And, lo and behold, we can see our data in Solr using cURL (I like to pipe the output through jq to get nicely formatted JSON):

curl 'localhost:8983/solr/products/select?wt=json&q=*' | jq .

So, using Solr we’ve now built a full text product search in only a few minutes, with potentially all the add-ons Solr provides out of the box. However, suppose there is supplementary information about the products, available from an external source (which might not be under our control).

I will now demonstrate how to configure Solr so that during a product search, the external source is also queried (either with the same user query or something different) and the resulting external data used to influence the result set. Each external result is ‘joined’ against a Solr document via a ‘join field’ or ‘join id’, which doesn’t have to be the Solr unique id (in the examples below I use the product id and manufacturer as the join fields). To get an ‘inner join’ I will use the XJoinQParserPlugin to turn the external ids into a filter query, but it’s also possible to build boost queries or use the XJoinValueSourceParser to use external values in a boost function. You can see all this implemented below.

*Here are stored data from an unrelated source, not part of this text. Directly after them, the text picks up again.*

First-principles data

H<sub>4</sub>FeO<sub>2</sub>Cl<sub>2</sub> (C2/m) was studied in HSE06, where its theoretical highest occupied to lowest unoccupied eigenvalue gap equals 3.461 eV and its highest spin magnetic moment among all atomic sites equals 3.684 μ_B.

Within PBEsol, a S dopant on a P site (next to 4 Nb and 2 Ta) in TaNbP<sub>2</sub> (Imm2) (1 in 18) is found to have a theoretical highest occupied to lowest unoccupied eigenvalue gap of 0.000 eV.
Simulation summary

A neutral manganese-site vacancy (next to 8 Al and 6 Mn) in Al4FeMn3 (P4/mmm, #123) (32-atom simulation cell) was studied in r2SCAN (remark: doubtful), where its density of states within about 0.4 eV of the Fermi energy equals 0.618 states/eV per atom, its spin polarization near E_F equals -30.09 %, its total magnetization of the cell equals 30.52 Bohr magnetons and its maximum atom-resolved spin moment equals 2.950 Bohr magnetons.
A neutral oxygen-site vacancy in Ti6NO2 (P-31m, #162) (27-atom simulation cell) was studied in r2SCAN, where its density of states within about 0.4 eV of the Fermi energy equals 0.622 states/eV per atom.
When GeSi₈C (R3m) is calculated with rev-vdW-DF2 (remark: doubtful: it includes the strain energy of another functional's geometry), the formation energy is 0.2 eV/atom. We ran DFT-PBEsol on ordered Ga₀.₂Al₀.₈As (I4̄m2) and found that its bulk elastic modulus is 72 GPa.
DFT results

1. HgCs2H2Br6 in C2/m: r²SCAN+rVV10 number of 4p electrons per bromine atom in filled states 5.5, occupied Br 4p band centre relative to the VBM -1.92 eV
2. Ga5PtRu4 in P4/mmm: r2SCAN meta-GGA real part ε_1 of the complex permittivity for 633 nm light 3.0, imaginary relative permittivity (2nk) at 633 nm 9.0
3. BiRb2SbO4 in C2: r2SCAN meta-GGA average Bader charge of Rb 0.84 e, average Bader charge of Bi 1.71 e, average Bader charge of Sb 1.79 e, average Bader charge of O -1.30 e
4. Hf2BN in Cmcm: r2SCAN meta-GGA interband imaginary permittivity ε″ at 3 eV 12, interband imaginary permittivity ε″ at 5 eV 5.7
5. IrRuCaSi2 in I-4m2: r2SCAN meta-GGA (remark: metallic, and in good metals electrons carry most of the heat) electronic thermal conductivity κ_e at room temperature estimated using the Wiedemann-Franz law 29 W/mK, B/G 1.62, P-wave velocity V_P 5.72 km s⁻¹, transverse sound velocity 3.32 km s⁻¹, mean sound speed 3.69 km s⁻¹, Debye characteristic temperature 429 K, amorphous limit of the lattice thermal conductivity 1.0 W/mK
6. CuNi2Sc5 in I4/mcm: r2SCAN meta-GGA mean Sc Bader volume 13.4 Å3, mean Ni Bader volume 25.1 Å3, mean Cu Bader volume 30.3 Å3
7. Ru5Hf4Y in P4/mmm: r2SCAN meta-GGA abs. cross section per particle volume (small sphere in water, 400–700 nm) 12 μm²/μm³, abs. cross section per particle volume (small sphere in water, 700–1350 nm) 4.4 μm²/μm³
8. SnZn8Mg3 in P3m1: r2SCAN meta-GGA orbital-resolved DOS at E_F for Zn 3d (eV⁻¹ per Zn atom) 0.007, orbital-resolved DOS at E_F for Sn 5s (eV⁻¹ per Sn atom) 0.057, orbital-resolved DOS at E_F for Sn 5p (eV⁻¹ per Sn atom) 0.31
9. PdNb4Se8 in P63/mmc: r2SCAN meta-GGA interband imaginary permittivity ε″ at 0.5 eV 35, interband imaginary permittivity ε″ at 0.75 eV 24, interband imaginary permittivity ε″ at 1 eV 15, interband imaginary permittivity ε″ at 1.25 eV 5.6, interband imaginary permittivity ε″ at 1.5 eV 4.3, interband imaginary permittivity ε″ at 2 eV 7.4
10. ZnCaSrF6 in P-31c: r2SCAN meta-GGA theoretical minimum direct band gap 6.09 eV
11. Nb6VNi in I4/mmm: r2SCAN meta-GGA Ni quadrupolar coupling constant C_Q (absolute value) 6.19 MHz, highest nuclear quadrupole resonance frequency of nickel 3.09 MHz
12. ordered LaAs0.5P0.5 in P4/mmm: r²SCAN+rVV10 shortest La–As distance 3.06 Å, shortest La–P distance 3.06 Å
13. FeZrHfSi2 in C2/m: r2SCAN meta-GGA orbital-resolved DOS at E_F for Hf 5d (eV⁻¹ per Hf atom) 0.46, orbital-resolved DOS at E_F for Zr 4d (eV⁻¹ per Zr atom) 0.60, orbital-resolved DOS at E_F for Fe 3d (eV⁻¹ per Fe atom) 0.87, orbital-resolved DOS at E_F for Si 3p (eV⁻¹ per Si atom) 0.099
14. ScIrPtSn in F-43m: HSE06 hybrid DFT theoretical band gap 0.00 eV
15. ThTlLiSe3 in Cmcm: r²SCAN+rVV10 shifted to the HSE06 gap refractive index at 589 nm for light polarized along a 2.95, RI at 589 nm (along b) 2.78, refractive index at 589 nm for light polarized along c 2.81
16. HfY3Sb5 in P6_3/mcm: r²SCAN+rVV10 number of 4d electrons per yttrium atom in filled states 2.1, number of 5d electrons per hafnium atom in filled states 3.2, occupied Hf 5d band centre relative to E_F -2.58 eV, number of 5s electrons per antimony atom in filled states 1.6, occupied Sb 5s band centre relative to E_F -9.52 eV, number of 5p electrons per antimony atom in filled states 3.6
Computed values

Crystal, Theory, Remark, Electron Schottky barrier [eV], Hole Schottky barrier [eV]
Pd₄Se(100) [P-42₁c] on a Ga₂AsP(100) [P-4m2] [zincblende (110)] substrate, r2SCAN+rVV10 with HSE06 band edges, this method failed a lab check: a barrier's change between two metals on one substrate, 1.06, 0.698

Computed values

Task: estimate the r2SCAN result for NaMnSb [P4/nmm].
Answer: average volume per atom 26.4 A^3/atom

Q: What does r2SCAN give for tetragonal MoO6Sr2Zn?
A: The average volume per atom is 12.4 A^3/atom.
As measured, it has a volume of 12.46 Å³/atom (diffraction).

Q: What does r2SCAN give for ReTi2 [P-3m1, No. 164]?
A: The average volume per atom is 15.6 A^3/atom.

Task: estimate the r2SCAN result for α-BaCr2O7.
Answer: average volume per atom 16.0 A^3/atom
Experiment gives it a volume of 16.02 Å³/atom (diffraction).

Q: What does rev-vdW-DF2 give for SnGeF4 [Aem2]?
A: The average volume per atom is 17.1 A^3/atom.

Q: What does r2SCAN give for BeIn2MgTe5 [P1, No. 1]?
A: The average volume per atom is 33.0 A^3/atom.

Q: What does r²SCAN+rVV10 give for Li3LaS2I2 [R-3m]?
A: The average volume per atom is 24.6 A^3/atom.

Q: What does r2SCAN give for ScTcRu2 [Fm-3m]?
A: The average volume per atom is 15.2 A^3/atom.

Task: estimate the HSE06 result for MgGeO3 [R-3c].
Answer: average volume per atom 9.4 A^3/atom
Experimentally, MgGeO3 (C2/c) has a volume of 10.88 Å³/atom (293 K, diffraction).

Q: What does r2SCAN give for LiNi2Ti [Fm-3m, No. 225]?
A: The average volume per atom is 12.0 A^3/atom.

Task: estimate the rev-vdW-DF2 result for BrITl2 [Pmma, No. 51].
Answer: average volume per atom 36.5 A^3/atom

Task: estimate the r²SCAN+rVV10 result for BaBiPo2Te [P4/nmm, No. 129].
Answer: average volume per atom 37.6 A^3/atom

monoclinic tungsten diphosphide, point defect V_P[0] (6-fold site), W-rich limit, 36-atom supercell by r2SCAN → ΔE_f 1.7 eV
tetragonal Pd14MnMg (space group P4/mmm), point defect V_Pd[0] (site 1 of 5), 32-atom cell, chemical potentials of the pure elements by MACE-MPA-0 (machine-learned potential) → ΔE_f 1.3 eV
trigonal ScRbS2O8 (space group P-3), point defect H_i[0], 36-atom cell, chemical potentials of the pure elements by HSE06 (remark: doubtful: the cells may differ in a second way, such as a distortion that only some of them made, so their differences needn't come from the stated change) → ΔE_f 2.3 eV
Ba2Pt3PdZn4 (space group P-4m2), neutral Zn vacancy (site 3 of 3), 30-atom cell, from the pure elements by r2SCAN → ΔE_f 1.2 eV
rhombohedral MoTaS3Se (space group R3m), point defect V_Se[0], 24-atom cell, chemical potentials of the pure elements by vdW-DF-C09 (remark: doubtful: it includes the strain energy of another functional's geometry) → ΔE_f 3.2 eV
cubic CoInSb (space group F-43m), point defect In_i[0], 24-atom cell, chemical potentials of the pure elements by rev-vdW-DF2 (remark: doubtful: it includes the strain energy of another functional's geometry) → ΔE_f 2.9 eV
B2 FeCo (space group Pm-3m), point defect Fe_Co[0], Fe-rich limit, 32-atom supercell by PET-OMat-S (machine-learned potential) → ΔE_f -0.1 eV
Zr3Ti4NiSi8 (space group Pm), neutral Ni interstitial, 32-atom cell, from the pure elements by r²SCAN+rVV10 → ΔE_f -0.5 eV
monoclinic AsOF (space group P2_1), point defect V_As[0], 36-atom cell, chemical potentials of the pure elements by HSE06+D3(BJ) (remark: doubtful: it includes the strain energy of another functional's geometry) → ΔE_f 6.0 eV
trigonal Bi2Ca3Sb (space group P-31m), point defect Sb_i[0], 36-atom cell, chemical potentials of the pure elements by optB88-vdW (remark: doubtful: it includes the strain energy of another functional's geometry) → ΔE_f 0.8 eV
hexagonal PdNbGe (space group P-62m), point defect Pd_Ge[0] (next to 3 Nb and 6 Pd), 27-atom cell, chemical potentials of the pure elements by MS-PBEl (remark: doubtful: it includes the strain energy of another functional's geometry) → ΔE_f 1.1 eV
LaAu9Zn3 (space group P-1), neutral Zn vacancy (6-fold site), 26-atom cell, from the pure elements by r2SCAN → ΔE_f 0.8 eV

Product discount offers example

In the first of my examples, I’ll set up filtering and score boosting based on discount offers, the external source for which is going to be a web service, which I’m going to make available locally on the URL http://localhost:8000/offers.  Again, I’ll implement this in Python, using the popular Flask web server micro-framework and the module requests.  Install both of these using pip (I need sudo, but you might not):

blog$ sudo pip install flask requests

Creating the external source

Here’s my code for the product offers web API:

from flask import Flask
from index import read
import json
import random
import sys

app = Flask(__name__)

@app.route('/')
def main():
    return json.dumps({ 'info': 'product offers API' })

@app.route('/products')
def products():
    offer = lambda doc: {
                'id': doc['id'],
                'discountPct': random.randint(1, 80)
            }
    return json.dumps([offer(doc) for doc
                       in random.sample(app.docs, 64)])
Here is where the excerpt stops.